I bumbled something about having marked quite a lot, and marking international A-level papers, and moved swiftly on.
Here's the thing about writing, and about success.
People who do not write think that writers make a lot of money.
Writers do not make a lot of money.
Sometimes (quite often) we make no money. (Probably because J.K has made all the money and there isn't any left for the rest of us.) When I was first published, my hope was that I'd be able to make enough money to stop marking. Instead, 6 years on, I'm marking more. It remains my main source of income. I can afford to stop writing, but I can't afford to stop marking. How is this possible? I have an agent. I've had 2 books published by a big 6 publisher with a third on the way. I have books in book shops. I have multiple titles on Amazon. From the outside, I appear to be very successful. Surely I must be making enough to at least cut back on the number of marking contracts that I do.
But I'm not. So far this year I've earned enough to pay for my Society of Authors membership and this website. And this is the painful truth about publishing, and chasing publication, and wanting to pursue a career as a writer.
The odds are hardly ever in your favour.
You can increase your chances with a six figure deal, fifty thousand instagram followers or a famous relative, but if you've not got any of those things, then the bottom line is that your book isn't going to sell well.
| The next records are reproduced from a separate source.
Computed values

According to LDA, the neutral silicon self-interstitial (Si_i) in trigonal Hf3Co2NiSi3 (P3m1) (supercell size: 36 atoms) has a density of states within about 0.4 eV of the Fermi level of 0.550 states/eV per atom.
At the PBEsol level, tetragonal Ti8Si(100) (I4/mmm) (t_film = 4.3 Å) shows a surface energy of 2.2 J/m2.
At the r2SCAN level, tetragonal MnPdGa2(110) (P4/mmm) (t_film = 3.9 Å) shows a density of states within about 0.2 eV of the Fermi level of 0.486 states/eV per atom, a spin polarisation near the Fermi level of -26.56 % and a largest spin moment on one atom of 3.730 μB.
According to revTPSS, manganese at the rhodium position (Mn_Rh) in rhombohedral KRhSe2 (R3m) (doped with 25% manganese) has a net spin moment of the cell of 4 μB and a largest spin moment on one atom of 3.913 μB.
At the r2SCAN level, Ti2Co3Sn2 (R3m) (remark: doubtful: the cells may be in different spin or electronic states, so their differences needn't come from the stated change) shows a density of states within about 0.4 eV of the Fermi level of 0.411 states/eV per atom, a spin polarisation near the Fermi level of 51.42 % and a largest spin moment on one atom of 1.217 μB.
At the r2SCAN level, Ta4GaTeSe3S4 (R3m) shows a formation energy of -1.0 eV/atom.
At the r2SCAN+SOC level, a neutral platinum vacancy (V_Pt) (site 1 of 5) in monoclinic Pt5Ag7 (Pm) (36-atom cell, Ag-rich growth conditions) (remark: doubtful: it includes the strain energy of another functional's geometry) shows a formation energy of 1.4 eV.
At the HSE06 level, monoclinic Sc2Mn2Ga2C(100) (C2/m) (t_film = 8.7 Å) (remark: doubtful) shows a work function of 4.0 eV.
At the HSE06 level, a neutral P vacancy (next to 4 Ga) in In2Ga3P3S3 (Pm) (33-atom cell) shows a calculated gap between filled and empty levels of 0.000 eV.
According to LDA, P substituting for S (site 1 of 2) in In8TeS2Se5 (P3m1) (1 in 6) (remark: doubtful) has a net spin moment of the cell of 0.122 μB and a largest spin moment on one atom of 0.055 μB.
At the HSE06 level, trigonal HgGeS(11-20) (P3m1) (t_film = 5.3 Å) (remark: doubtful: it includes the strain energy of another functional's geometry) shows a surface energy of 0.2 J/m2.
According to r2SCAN, monoclinic In2Ga3As3Sb2(010) (Cm) (t_film = 6.4 Å) has a mean distance to the nearest neighbour of 2.529 Å, a distance between the film's outermost nuclei of 5.075 Å and a shortest distance between two atoms of 2.426 Å.
According to HSE06, monoclinic Zr2CoGa (P21/m) (remark: doubtful: it includes the strain energy of another functional's geometry) has a formation energy of -0.3 eV/atom.
At the HSE06 level, the (001) surface of Rh6Zn5B (Immm) (6.1 Å film) (remark: doubtful: it includes the strain energy of another functional's geometry) shows a surface energy of 1.7 J/m2.
At the evGW0@r2SCAN level, zinc at the gallium position (Zn_Ga) in monoclinic H3GaNF3 (C2) (1 out of 6) shows a calculated widest gap near the Fermi level of 5.321 eV and a calculated gap between filled and empty levels of 4.061 eV.
At the r2SCAN+D3(BJ)-ATM level, tetragonal Mg5Zn4(100) (I4/mmm) (t_film = 8.7 Å) shows a surface energy of 0.9 J/m2.
At the v2-sregTM level, Tl substituting for Al in MgV4AlC2 (P-6m2) (1 in 4) shows a density of states within about 0.4 eV of the Fermi level of 0.636 states/eV per atom.
According to PBEsol, a neutral hafnium vacancy (V_Hf) (16-fold site) in monoclinic Hf3Pd2Al7 (C2/m) (supercell size: 36 atoms) (remark: doubtful: it relaxed to a cell whose proportions differ from the given one's by over 8%) has a density of states within about 0.4 eV of the Fermi level of 0.331 states/eV per atom.
At the PBEsol level, the (100) surface of Cs2IrFCl5 (I4mm) (14.2 Å film) shows a surface energy of 0.1 J/m2.
At the PBEsol level, tetragonal Cs3Au2Br(110) (P4/mmm) (t_film = 8.9 Å) shows an electron affinity of 2.1 eV.
According to HSE06, the (110) surface of Hf2ZrN (Pnna) (9.4 Å film) has a density of states within about 0.2 eV of the Fermi level of 0.554 states/eV per atom.
At the HSE06 level, tetragonal HfPt7 (I4/mmm) (remark: doubtful: it includes the strain energy of another functional's geometry) shows a formation energy of -0.7 eV/atom.
At the r2SCAN level, orthorhombic InGaTeS (Ima2) shows a volume of 28 Å³/atom.
According to PET-OMAD-S (machine-learned potential), barium at the strontium position (Ba_Sr) in tetragonal ordered Sr2Sb0.5As0.5 (P4/mmm) (1 out of 16) has a substitution energy of 0.1 eV.
According to PBEsol, cobalt at the copper position (Co_Cu) in tetragonal CuInSiTe4 (I-4) (1 out of 5) has a net spin moment of the cell of 2 μB and a largest spin moment on one atom of 1.493 μB.
At the r2SCAN+SOC level, a neutral nitrogen vacancy (V_N) in cubic Hf6Al2N (Fm-3m) (supercell size: 36 atoms) shows a density of states within about 0.4 eV of the Fermi level of 0.716 states/eV per atom.
According to SOGGA, tetragonal TiRh2Al3(110) (P4/mmm) (t_film = 6.2 Å) has a density of states within about 0.2 eV of the Fermi level of 0.805 states/eV per atom.
At the vdW-DF3-opt2 level, a film with its surfaces parallel to the (100) planes of YAuCuSi2 (thickness ~10 Å, Ag replacing the outermost Au atoms) shows a density of states within about 0.2 eV of the Fermi level of 0.388 states/eV per atom.
According to GFN1-xTB (tight binding), trigonal ZrSnPt3Se10 (P3m1) has a density of states within about 0.4 eV of the Fermi level of 0.443 states/eV per atom.
According to r2SCAN, orthorhombic ordered Rb0.5Li0.5Br(100) (Immm) (t_film = 10.7 Å) has an ionization potential of 6.2 eV.
According to r2SCAN, the (110) surface of La2AsTe (P4/mmm) (6.3 Å film) has a work function of 2.9 eV.
At the HSE06 level, orthorhombic TlFeBr3(010) (Pnma) (t_film = 7.6 Å) shows a largest spin moment on one atom of 3.571 μB.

When you're in this position, where you're published but not selling many books, something else happens which makes it even more difficult for you to sell books.
Your publisher stops trying as hard. Publishers don't make much effort for authors who don't sell many books. They make an effort for the ones who are selling. And those are usually the ones who got big book deals, big advances and announcements in the bookseller, reviews in the Guardian, the Richard and Judy book club (did you know that publishers pay to have books just considered for this?) Because when you get a big deal and a big advance the book gets a lot of attention, and it gets a big marketing budget, and it goes into bookshops with a head start. And then your agent will do more work for those books, and will put more time into them, but you can hardly blame them for that, because those books are paying the mortgage, and we've all got to pay our bills.
I met a woman at a writing course years ago who had written a couple of historical novels. Her aim was to have one published by Mills and Boon. When asked why she wanted that, she said that if they published one of her books, she would know that she was a good writer.
But here's the rub.
Goalposts are fickle things. They like to move. Five years ago, I would have told you that once I had an agent, I would know I was at least halfway there to being a decent writer, and making progress. Four years ago, I would have told you that a book deal with an advance was the thing. But then I got that, and it didn't prove anything, because the advance barely scraped 4 figures after 3 years of work and the book didn't sell and I'm now back at the starting line and I still have no idea if I'm capable of writing a book that people actually want to read. If anything, I'm now stood ten metres behind the line because publishers can look at my sales figures. And they will. And they will reject me because of them, in favour of a less experienced but shiny debut with no disappointing track record.
To survive in this business you need an unhealthy work ethic and teflon coated self-esteem. You need to be able to sit down and put words on the page even when it seems like there's no point. In a world where instant gratification is king, you need to be able to play the long game.
We're going to need a lot of biscuits.